The EUR/USD pair experienced a drop to the corrective level of 76.4% (1.0917) on Wednesday, a rebound from it, a reversal in favor of the European currency, and some growth towards the 1.1000 level. The growth stopped quickly, and the movement has been mostly horizontal in the past few days. I expect a further decline of the pair toward the Fibonacci level of 61.8% (1.0843), for which a rebound from the 1.1000 level or a close below 1.0917 is needed.
At first glance, the background information on Wednesday seemed strong enough, but it was not. The March inflation report for the European Union did not interest traders, as its value coincided with their expectations and the first estimate of 6.9% y/y. Thus, the consumer price index showed a record slowdown, and this moment (although it did not cause a reaction from traders) is the most important, even crucial. The interest rate policy of the Federal Reserve and the Bank of England is now clear. Both central banks have reduced their rate hike pace to 0.25%, and only the ECB has been sending various signals in recent weeks that the decision has yet to be made, and the rate could increase by 0.50% at the next meeting. However, after yesterday's inflation report, the ECB will follow the example of its American and British counterparts and reduce the rate hike pace to 0.25%. The weakening of the ECB's monetary-credit stance may adversely affect the European currency, which has been experiencing serious growth problems in recent weeks. Bullish traders remain in the market in their previous numbers but cannot find new grounds for increasing long positions. Thus, bears may gradually start pulling the rope to their side. The European currency has fewer and fewer growth factors day by day.
On the 4-hour chart, the pair consolidated above the sideways corridor, allowing for the continuation of growth in the direction of the corrective level of 61.8% (1.1273). Consolidation above the corrective level of 50.0% (1.0941) was also successful, increasing the chances of further growth. The "bullish" divergence at the CCI indicator similarly favored the euro. No new emerging divergences have been observed yet.

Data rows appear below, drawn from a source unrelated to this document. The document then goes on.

DFT results

When tetragonal BaAl₂Se₄ (No. 97) (gap: HSE06, wavelength: 589, thickness: 500) is calculated with an independent-particle absorption spectrum (r2SCAN+rVV10, shifted to HSE06's gap), the νd is 19.5.
We ran an independent-particle absorption spectrum (r2SCAN, shifted to HSE06's gap) on tetragonal RbBF₄ (No. 141) (gap: HSE06, wavelength: 280, thickness: 500) and found that its νd is 145.2.
We ran an independent-particle absorption spectrum (r2SCAN+rVV10, shifted to HSE06's gap) on beta-NaFeO2-type LiGaSe₂ (gap: HSE06, wavelength: 589, thickness: 500) and found that its νd is 13.8.
We ran an independent-particle absorption spectrum (r2SCAN+rVV10, shifted to HSE06's gap) on monoclinic BaSrP₂Se₆ (No. 4) (gap: HSE06, wavelength: 589, thickness: 500) and found that its νd is 12.0.
When tetragonal TeOF₂ (No. 76) (gap: HSE06, wavelength: 589, thickness: 500) is calculated with an independent-particle absorption spectrum (r2SCAN+rVV10, shifted to HSE06's gap), the νd is 34.7.
When orthorhombic CdSnSeBr₂ (No. 63) (gap: G0W0, wavelength: 589, thickness: 500) is calculated with an independent-particle absorption spectrum (r2SCAN+rVV10, shifted to G0W0's gap), the νd is 13.7.
We ran an independent-particle absorption spectrum (r2SCAN+rVV10, shifted to HSE06's gap) on rhombohedral Ra₃Cd₂O₃S₂ (No. 160) (gap: HSE06, wavelength: 589, thickness: 500) and found that its νd is 13.6.
We ran an independent-particle absorption spectrum (r2SCAN, shifted to HSE06's gap) on SrHgO2 (C2/c) (gap: HSE06, wavelength: 589, thickness: 500) and found that its νd is 27.6.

Simulation summary

formula, symmetry, system, theory, remark, density of states within about 0.4 eV of the Fermi energy [states/eV per atom]
NiAl8MoTiTa, P3m1, -, LDA, -, 0.440
NbTi7N8, R-3m, -, r2SCAN, -, 0.414
B5N4As, Imm2, "Zn at the B position (next to 3 N), sublattice concentration 1/25", GFN1-xTB (tight binding), doubtful: the cell isn't fully relaxed, 0.043
SnLa2CaN, P2/m, "S at the N position, sublattice concentration 1/6", r²SCAN-L, -, 0.573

Computed values

Calculations on rhombohedral Ti3Pd2C2 (R-3m, #166) with DFT (r2SCAN) yield a ΔEf of -0.81 eV per atom. With r2SCAN+U+rVV10, we obtain for Tl2Cu7Sn2O12 (C2/m) a V/N of 14.1 Å3/atom. With r2SCAN+rVV10, we obtain for monoclinic Ta3O6N (Cc, #9) a V/N of 11.9 Å3/atom. Calculations on orthorhombic Mg2HfTe4 (Cmmm, #65) with r2SCAN+rVV10 yield a ΔEf of -0.95 eV per atom. With r2SCAN+rVV10, we obtain for triclinic Bi7As9O23 (P1, #1) a V/N of 15.3 Å3/atom. With DFT (r2SCAN), we obtain for the (001) face of triclinic Hf7OsO16 (P1, #1) (remark: may be polar) a surface energy per unit area of 1.51 J/m^2. With hybrid DFT (HSE06), we obtain for tetragonal LaAlN2 (I-42d, #122) a theoretical electronic band gap of 3.27 eV. Calculations on RbAc5P4Te2 (P-3m1) with DFT (r2SCAN) yield a magnetic moment of 0.00 Bohr magnetons per atom. Calculations on the (0001) face of rhombohedral In3Se2 (R-3m, #166) with r2SCAN+rVV10 yield a surface energy per unit area of 0.32 J/m^2. Calculations on the (103) face of tetragonal Ir3Si (I4/mcm, #140) with DFT (r2SCAN) yield a work function Φ of 5.04 eV. Calculations on tetragonal CuZnSiBO5 (I-4, #82) with a learned potential, on a structure that the potential relaxed and DFT didn't yield a V_MLIP (MLIP-relaxed geometry, not DFT-relaxed) of 14.38 Å3/atom, a formation energy from a machine-learning potential on its own relaxed structure without DFT relaxation of -2.235 eV per atom and a ΔE_MLIP vs. competing phases (MLIP-relaxed, not DFT-relaxed) of 114 meV per atom. With DFT (r2SCAN), we obtain for Ag3SO4 (Fm-3m) a r2SCAN electronic dielectric constant of 4.10.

The Commitments of Traders (COT) report:
During the last reporting week, speculators opened 18,764 long contracts and closed 1,181 short contracts. The mood of major traders remains "bullish" and continues to strengthen overall. The total number of long contracts held by speculators now stands at 244,000, while short contracts amount to 81,000. The European currency has been growing for over half a year, but the information background is starting to change, which could lead to a drop in the EU currency. The ECB may reduce the rate hike pace to 0.25% at its next meeting, which could lead to a decline in demand for the euro. The threefold difference between long and short contracts suggests that the moment when bears are activated is close. The strong "bullish" sentiment persists for now, but I think the situation will start changing soon.
News calendar for the US and the European Union:
EU - publication of the ECB monetary policy meeting minutes (11:30 UTC).

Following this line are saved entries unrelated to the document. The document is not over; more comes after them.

DFT results

Within revPBE, monoclinic Si₃GeO₈ (C2) (remark: doubtful: it includes the strain energy of another functional's geometry) is found to have a ΔE_mix vs. P41212 SiO₂ and P41212 GeO₂ of 7.618 meV/atom.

DFT results

formula, space group, case, functional, remark, result, lab value
Ba(PF6)2, "P-4m2, no. 115", -, r2SCAN+rVV10, -, average volume per atom 15 Å^3/atom, -
Pb16Ti7SiO32, "Cm, no. 8", -, r2SCANh, -, net spin moment 0.0 Bohr magnetons per atom, -
(0001)-oriented GaSiTe surface, "R-3m, no. 166", -, r²SCAN, -, valence band maximum below the vacuum level 5.3 eV, -
C49 HfSi2, Cmcm, -, r²SCAN, -, density 8.02 g/cm3; decomposition energy (negative if stable) 12 meV/atom; cohesive energy (E_coh) 5.82 eV per atom; electronic density of states at the Fermi level N(EF) 0.21 per eV per atom, "density 8.03 g/cm³ (orthorhombic, theoretical (X-ray) density)"
Hf2Ga2Al, "Fdd2, no. 43", -, r²SCAN, -, computed E_gap 0.0 eV, -
Cu3PSe4, "P-43m, no. 215", -, r²SCAN, -, density 5.44 g/cm3; decomposition energy (negative if stable) 35 meV/atom; cohesive energy (E_coh) 3.32 eV per atom; electronic density of states at the Fermi level N(EF) 0.25 per eV per atom, -
HgCdSbBr, "Pmma, no. 51", -, r2SCAN+rVV10, -, formation enthalpy -0.4 eV per atom, -
CaIrO3-type Al2O3, Cmcm, (011) surface, "HSE06, as a correction to r2SCAN+rVV10", about 1.9 eV less on a face of like energy; a learned potential puts a cut that couldn't be used 0.32 J/m² lower; the crystal distorts in a learned potential, "HSE06-calculated ionization energy (IE) 9.35 eV; E_vac − E_CBM (HSE06, most stable face) 2.80 eV", Al2O3 (phase not stated): electron affinity 1.92 eV
ScGaN2, Pna21, -, PBEsol-1/2, -, Eg^dir − Eg (PBEsol-1/2) 0.03 eV, -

US - Philadelphia Fed manufacturing activity index (12:30 UTC).
US - initial jobless claims (12:30 UTC).
On April 20, the economic events calendar contains three entries, each with extremely low chances of being reflected on the charts. The influence of the background information on traders' sentiment today may be weak.
EUR/USD forecast and trading tips:
New short positions for the pair can be opened when bouncing off the 1.1000 level on the hourly chart with a target of 1.0917. Or when closing below 1.0917 with a target of 1.0843. Long positions for the pair were possible when bouncing off the 1.0917 level with a target of 1.1000. This trade can now be closed.